Study text »
Guitar Technique exercise: C Major scale in thirds

Normally it is not seen as an altogether good thing to go two steps forward and one step back but thats exactly whats happening when you play an ascending scale in thirds

The guitar technique handout above presents the C Major scale in thirds in both ascending and descending form

A great way to help your student realise that the notes which combine to make a scale are not just to be run up and down in sequence (like a lot of frankly not very good lead guitar players seem to do) and helps to make them realise that the notes of a scale combine to make up a vocabulary when it comes to improvising solos or creating melodies

If you want to see (and hear )the major scale in thirds exercise in action it is featured as part of the "Can can" video above.

 guitar technique scale in 6ths

Guitar Technique exercise: C Major scale in sixths

This is a fantastic exercise

Strong fingers cannot support weaker fingers because they are always going somewhere else next which forces the weaker fingers to get stronger!

There is no descending version of this scale but by the time a student can play all of the exercises on this page (all of which you can see and hear on the 'Can Can' video above) they are really getting somewhere and they will have a very solid technical approach to the instrument engrained into their playing and the more they play (not just the exercises on this page but their guitar playing in general) the better they will get It's that simple'

What Is A good Guitar Technique?

Stick two guitar players together with enough time/caffine/alcohol on their hands or in their systems and they can bore civilians into a coma discussing the technical minutae of their current favourite guitar player/plank spanker/axeman/shredmeister/fretmonster etc.

Exercise directions »
Answer these questions from the guitar technique text.
1. In what forms does the handout present the C Major scale in thirds?
2. In which video is the major scale in thirds exercise featured?
3. What version of the C Major scale in sixths does not exist?

Data records »
With rev-vdW-DF2, we obtain for the reaction AlClI* → AlCl* + I* on Al/Ir-terminated IrAl(110) (remark: this method missed its lab check; DFT didn't follow the whole path) an intrinsic activation energy of the surface step, from the adsorbed reactant of 0.15 eV.
Calculations on slip by [010] on (100) in Ga2O3 in C2/m (between atomic planes 1.82 Å apart, axes b < c < a) with HSE06 on r²SCAN geometries (remark: not checked against measurements) yield an unstable stacking energy, atoms relaxed only perpendicular to the fault plane of 1331 mJ/m².
With ωB97M-V/SMD//B3LYP-D4, we obtain for the first intermediate in the aqueous cleavage of the Si-N bond of Si(NH2)3-NHBH2 (a cluster model of SiBN) by HF with H3O⁺ (3 further explicit waters, etchant at 1 mol/L, its parts already together, associative path; at this point: adduct) a WBI of the Si–N bond to the leaving group of 0.71, an IAO-derived charge of the silicon center of 1.75 e, a net atomic charge of the leaving N from IAO population analysis of -0.95 e and a Si-O Wiberg bond order (new bond) of 0.41.
With r2SCAN, we obtain for an O atom (bonded to 3 In at 2.06 to 2.15 Å) in amorphous InZnO_x (In/Zn = 5/1) (quenched, defect-free, sample ID 1) (remark: such values missed their lab check; a learned potential made the glass) a ¹⁷O quadrupolar coupling constant C_Q of 3.71 MHz and a η (EFG) of 0.46.
Calculations on an O vacancy near the interface of amorphous HfO2 on amorphous InGaZnO4 (6.3 Å into the amorphous InGaZnO4 from interface 1, at a site bonded to 2 Ga + 1 In) with TASK (remark: one site in one model; a nearby site is lower; a lower state of another sort isn't counted; includes a wider rearrangement of the stack; not converged with the cell's size; a lower structure may be missing; the same calculation in HSE06 missed its lab check) yield a U_eff (q = +1) of -1.30 eV.
Calculations on ZrO₂ in the tetragonal P42/nmc structure with Sc replacing 12.5% of the cations and F replacing 6.25% of the anions (zero pressure, one Zr₂₈Sc₄O₆₀F₄ SQS) with PBEsol (remark: not checked against measurements; the tetragonal cell is distorted, and is tetragonal only on average) yield a smallest of the three pseudocubic lattice parameters of 5.076 Å, an intermediate pseudocubic lattice constant of 5.083 Å and a longest edge of the pseudocubic cell of 5.197 Å.
With transition-state theory on ωB97M-V//r²SCAN+rVV10, we obtain for the reaction Si-H* + aniline → Si-NHPh* + H2 on Si₀.₅Ge₀.₅(100)(2×1) at 1 ML H coverage (one H on each dimer atom) (10 Pa gas pressure, 1.22 nm² cell) (remark: r2SCAN+rVV10 missed its lab check on sticking probabilities; one random arrangement of the alloy) a log10 of net reaction events per site per second at 150 °C, disregarding competing reactions of -15.6, a log10 of net reaction events per site per second at 250 °C, disregarding competing reactions of -12.7, a log10 of net reaction events per site per second at 350 °C, disregarding competing reactions of -10.7 and a log10 of net reaction events per site per second at 450 °C, disregarding competing reactions of -9.3.
With r²SCAN-D4//ωB97X-D3(BJ), we obtain for the gas-phase dissociative electron attachment e⁻ + Os(OH)2 → Os(OH)⁻ + OH (remark: not checked against measurements; a ground state's spin is unsure) a thermochemical threshold at 0 K of 3.30 eV.
Calculations on gaseous Si(OH)4 (name: tetrahydroxysilane) with ωB97M-V//ωB97X-D3(BJ) yield an energy of the relaxed cation relative to the cation at the neutral geometry of -0.84 eV.
With r²SCAN molecular dynamics, we obtain for one impact of a neutral 35 eV Ar atom on adsorbate-free monoclinic HfO₂(-111) (incident along the normal, aimed at a point 0.1 Å from the highest atom, which is O, on a line that passes 0.10 Å from O at the top and 1.82 Å from Hf 0.9 Å below the top, slab at 0 K, depths below the host's highest atom, negative above it) (remark: one trajectory, not a mean) a projectile dNN (t = 57.4 fs) of 2.52 Å, a projectile dNN (t = 98 fs) of 2.89 Å, a projectile dNN (t = 137.3 fs) of 2.99 Å, a projectile dNN (t = 171 fs) of 3.43 Å and a projectile dNN (t = 205.6 fs) of 3.78 Å.
Calculations on a surface Ti atom (bonded to 5 N, and to Cl of the adsorbate; 0.1 Å above the adsorbate-free surface's top heavy atom) beside adsorbed atomic Cl on bare TiN(100) (coverage 0.86 per nm²) with r²SCAN ΔSCF on r²SCAN+rVV10 geometries (remark: its lab check passed, but had no case like this; its calibration, in a metal, may not carry over) yield a Ti 2p3/2 core-level binding energy (CLBE, Fermi-level reference, aligned to one measured peak) of 455.25 eV.
With rev-vdW-DF2//r²SCAN+rVV10, we obtain for the reaction La* + 3 F* + 2 Al(CH3)3(g) → La vacancy + LaF(CH3)2(g) + 2 AlF(CH3)2(g) at a top La atom (originally bonded to 9 F) on LaF₃ (0001) surface (1.33 nm^2 surface supercell) (remark: r2SCAN+rVV10 missed its lab check on which materials etch) an overall reaction energy, normalised to the number of atoms removed of 6.76 eV.
With ωB97M-V//ωB97X-D3(BJ), we obtain for the PtH(acac) + AlH₂(acac) product channel of the gas-phase Pt(acac)2 + AlH₃ reaction (acac: acetylacetonate) an Eckart tunneling correction factor for the highest transition state at 100 °C of 1, an Eckart tunneling correction factor for the highest transition state at 200 °C of 1, an Eckart tunneling correction factor for the highest transition state at 300 °C of 1 and an Eckart tunneling correction factor for the highest transition state at 400 °C of 1.
With r²SCAN (VASP), we obtain for gallium on a scandium site at an antiphase domain boundary lying on (111) in scandium trialuminide in Pm-3m (1/2[1-10] translation across the fault plane) a gallium Bader net charge at the nearest site to the fault plane of -0.7 e, a d_min(Ga–Al) at the site closest to the fault plane of 2.808 Å, an off-center displacement of Ga at the site closest to the fault plane of 0.27 Å, a Q_Bader(Ga), far from the fault of -0.5 e, a minimum Ga–Al distance far from the fault plane of 2.850 Å and a distance of the Ga atom from its ideal site in the bulk-like region far from the fault of 0.00 Å.
Calculations on gaseous Rh(EtCp)2⁻ (triplet, anion of: bis(ethylcyclopentadienyl)rhodium) with ωB97X-D3(BJ) (remark: a ground state's spin is unsure) yield a shortest central atom–ligand distance d(Rh–C) of 2.290 Å, a max. central atom-ligand distance d(Rh-C) of 2.571 Å and a EtCp-Rh-EtCp angle of 180 degrees.
Calculations on the gas-phase dissociation SiMeCl3 → SiCl3 + CH3 with ωB97M-V//ωB97X-D3(BJ) (remark: not checked against measurements) yield a bond dissociation energy (BDE) at 0 K of 4.08 eV.
Calculations on the reaction N-H* + Ru(C6H6)(chd) → N-Ru(C6H6)(chd·H)* (Ru(C6H6)(chd) = (benzene)(1,3-cyclohexadiene)ruthenium) on amorphous Si₃N₄ with 4.3×10¹⁴ cm⁻² NH₂ and 4.3×10¹⁴ cm⁻² NH (simulation cell cross-section 1.16 nm²) with optB88-vdW//r²SCAN+rVV10 (remark: r2SCAN+rVV10 missed its lab check on barriers; a lower path may exist; its edge-sharing tetrahedra may be unusually reactive; one patch of a glass that a learned potential made; other bonds change too; the slab has a lower form) yield a barrier height measured from the adsorbed state of 1.63 eV and a TS energy relative to separated reactants of 0.59 eV.
With r²SCAN+rVV10, we obtain for one Pt atom on free-standing monolayer 1T-HfS2 with two S vacancies, one in each face and as close as they can be (at the transition state for passing through) an atom-to-midplane distance of the sheet of 0.16 Å, a Bader partial charge of platinum of -1.06 e, a Hirshfeld-partitioned spin magnetization on Pt of 0.00 Bohr magnetons, a total spin moment M_tot of 0 Bohr magnetons, a shortest platinum–hafnium distance of 2.48 Å and an E_def of the sheet of 0.69 eV.
Calculations on an O atom (bonded to 1 Ga and 2 Zn; 2.78 Å from the defect) at interstitial H (charge -1; as H on metal; nearest metals Ga at 1.6 Å, Zn at 2.0 Å, Zn at 2.8 Å, Zn at 2.9 Å and Zn at 3.1 Å) in amorphous GaZnO_x (Ga/Zn = 1/5) with r2SCAN (remark: not checked against measurements; a learned potential made the glass; usually not the lowest form at this charge; includes a lasting rearrangement of the glass; without the cell's charged background, about 0.2 eV higher per unit of positive charge; with the core hole its sign may differ) yield an initial-state O 1s core-level shift (CLS) from the mean O binding energy in the defect-free film of -0.24 eV and an initial-state O 1s core-level shift (CLS) from the same atom's binding energy in the pristine structure of -0.12 eV.
With LDA, we obtain for Cd-doped wurtzite ZnO with Cd on 4.17% of cation sites (single-domain, fully relaxed Zn₄₆Cd₂O₄₈ supercell, one special quasi-random structure) (remark: not checked against measurements) an elastic tensor component C11 of 216 GPa, an elastic tensor component C12 of 137 GPa, an elastic tensor component C13 of 123 GPa, an elastic tensor component C33 of 232 GPa and an elastic tensor component C44 of 36 GPa.
Calculations on Mo((CH3)3CN)2(N(CH3)2)2 adsorbed on Si-terminated tetragonal MoSi2(112) precovered with 15.7 Si per nm² (cell cross-section 1.65 nm^2) with rev-vdW-DF2 (remark: the surface itself rearranges; the layer rearranges into a lower form than its reference; the search may have missed a lower arrangement of the layer; the layer is metastable) yield a shortest adsorbate-to-substrate Mo–Si bond distance of 2.96 Å, a shortest adsorbate-to-substrate N–Si bond distance of 1.76 Å, a length of the longest C-C bond within the adsorbed species of 1.54 Å, a longest molybdenum-nitrogen bond length in the adsorbate of 2.21 Å and a longest carbon-nitrogen bond length in the adsorbate of 1.50 Å.
With PBEsol, we obtain for a 3-atom Mo cluster on monolayer h-BN (lowest form found, unreacted with the surface) (remark: the same calculation in r2SCAN+rVV10 missed its lab check) a per-atom dissociation energy of the supported cluster into isolated adatoms of 2.88 eV, a single-atom removal energy, referenced to an isolated adatom on the surface of 3.99 eV, a per-atom energy with the bulk metal as zero of 4.08 eV and a binding energy per atom relative to free atoms (positive = bound) of 3.04 eV.
With ωB97M-V/C-PCM//B3LYP-D4 with no outer waters, we obtain for the equilibrium in water between reactants [Ge(HO₂)(OH)₄]⁻ + H₂O₂ and products [Ge(HO₂)₂(OH)₃]⁻ + H₂O (ligand, in any protonation state: peroxide) (remark: not checked against measurements, and ωB97M-V/SMD's mean absolute error on binding constants is 8.1 log units) a log K at 25 °C of 0.4.
With B2GP-PLYP-D3(BJ)//ωB97X-D3(BJ), we obtain for the gas-phase dissociative ionization e⁻ + Al(C5Me5) → Al⁺ + C5Me5 + 2 e⁻ (remark: not checked against measurements) a thermochemical threshold at 0 K of 9.73 eV.
Calculations on an isolated neutral Rb–Y atom pair (zero of energy at infinitely separated atoms, lowest electronic state obtained) with scalar-relativistic ωB97M-V (remark: not checked against measurements) yield an energy relative to the separated atoms at R = 0.3 Å of 9114.4 eV, an energy relative to the separated atoms at R = 0.35 Å of 6091.5 eV, an energy relative to the separated atoms at R = 0.4 Å of 4247.6 eV, an energy relative to the separated atoms at R = 0.45 Å of 3098.7 eV, an energy relative to the separated atoms at R = 0.5 Å of 2261.5 eV and an energy relative to the separated atoms at R = 0.6 Å of 1218.9 eV.
With transition-state theory on PBEsol with r²SCAN+rVV10's prefactor, we obtain for a single Rh adatom on bare α-Al2O3(0001) (remark: the same calculation in r2SCAN+rVV10 missed its lab check on barriers) a single-path hopping rate in the most favourable direction at 25 °C of 62000 s⁻¹, a single-path hopping rate in the most favourable direction at 100 °C of 2.1e+06 s⁻¹, a single-path hopping rate in the most favourable direction at 250 °C of 1.1e+08 s⁻¹ and a single-path hopping rate in the most favourable direction at 400 °C of 1e+09 s⁻¹.
Calculations on the gas-phase reaction MnBr → Mn + Br with ωB97M(2)//PBE0-D3(BJ) yield a bond dissociation enthalpy at 298 K of 293.8 kJ/mol.
With HSE06, we obtain for defect complex of an oxygen vacancy and an added sulfur atom near the a-SiO₂/a-InGaZnO₄ heterointerface (model 2) (within non-crystalline SiO₂, 0.4 Å from interface no. 1) (remark: one site in one model) a M_tot (spin) for charge state 0 of 0.00 Bohr magnetons, a distance from the S atom to its nearest bonded neighbor, Si, in the 0 charge state of 2.086 Å and an IAO charge of the S atom, charge state 0 of -0.49 e.
With HSE06, we obtain for single Zr vacancy in a freestanding 1T-ZrS₂ monolayer (remark: one charge is never the lowest in HSE06 (negative U); such values missed their lab check) an ε(2+/+) − Ev of 0.75 eV, an Ec − ε(2+/+) of 1.30 eV, an ε(+2/+1) vs. vacuum of -6.36 eV, an ε(+/0) − Ev of 0.19 eV, a donor ionization energy (+/0) of 1.87 eV and an ε(+1/0) vs. vacuum of -6.92 eV.
Calculations on a substitutional tin impurity at the arsenic site (SnAs) in zinc blende aluminum arsenide (1E20 defects/cc, defect charge -1, free-carrier scattering off) with r²SCAN + T-matrix and Boltzmann transport (remark: this method missed its lab check on dopants that give free carriers) yield an average mass-only phonon-defect scattering rate at 0.5 THz of 0.0055 ns⁻¹, an average mass-only phonon-defect scattering rate at 1 THz of 0.11 ns⁻¹, an average mass-only phonon-defect scattering rate at 1.5 THz of 0.80 ns⁻¹, an average mass-only phonon-defect scattering rate at 2 THz of 5.1 ns⁻¹, an average mass-only phonon-defect scattering rate at 3 THz of 24 ns⁻¹ and an average mass-only phonon-defect scattering rate at 4 THz of 15 ns⁻¹.
With r²SCAN+rVV10, we obtain for the reaction Hf-O + H2O → Hf-OH + H-O of one molecule with one Hf-O bond in amorphous HfSiO4 (at one 1.87 Å bond picked for a low product, with the attacked Hf bonded to 6 O, and the leaving O to 2 Hf at an angle of 149° to the bond) (remark: this method missed its lab check on reaction energies; a learned potential made the glass; other bonds change too; the search is unsure in glasses with a metal; the molecule splits at another bond first; the attacked bond doesn't fully break) a ΔE_rxn (vs. free molecule + empty glass, negative = favourable) of -1.78 eV.
Calculations on polar orthorhombic Hf₀.₅Zr₀.₅O₂ (space group 29) with a cation-site Ti fraction of 6.25% ((111) film, -1% biaxial strain, one Hf₁₅Zr₁₅Ti₂O₆₄ SQS) with PBEsol (remark: not checked against measurements) yield a mean strain-clamped static permittivity, electronic plus ionic of 25.3, a clamped out-of-plane dielectric constant of the film (static) of 26.2, an ε∞ (mean) of 5.48, a static dielectric constant along the long a axis at fixed strain of 22.3, a strain-clamped static dielectric constant εbb of 27.9 and a static dielectric constant along the polar c axis at fixed strain of 25.6.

Problem solution »
1. Ascending and descending form.
2. The "Can can" video.
3. A descending version.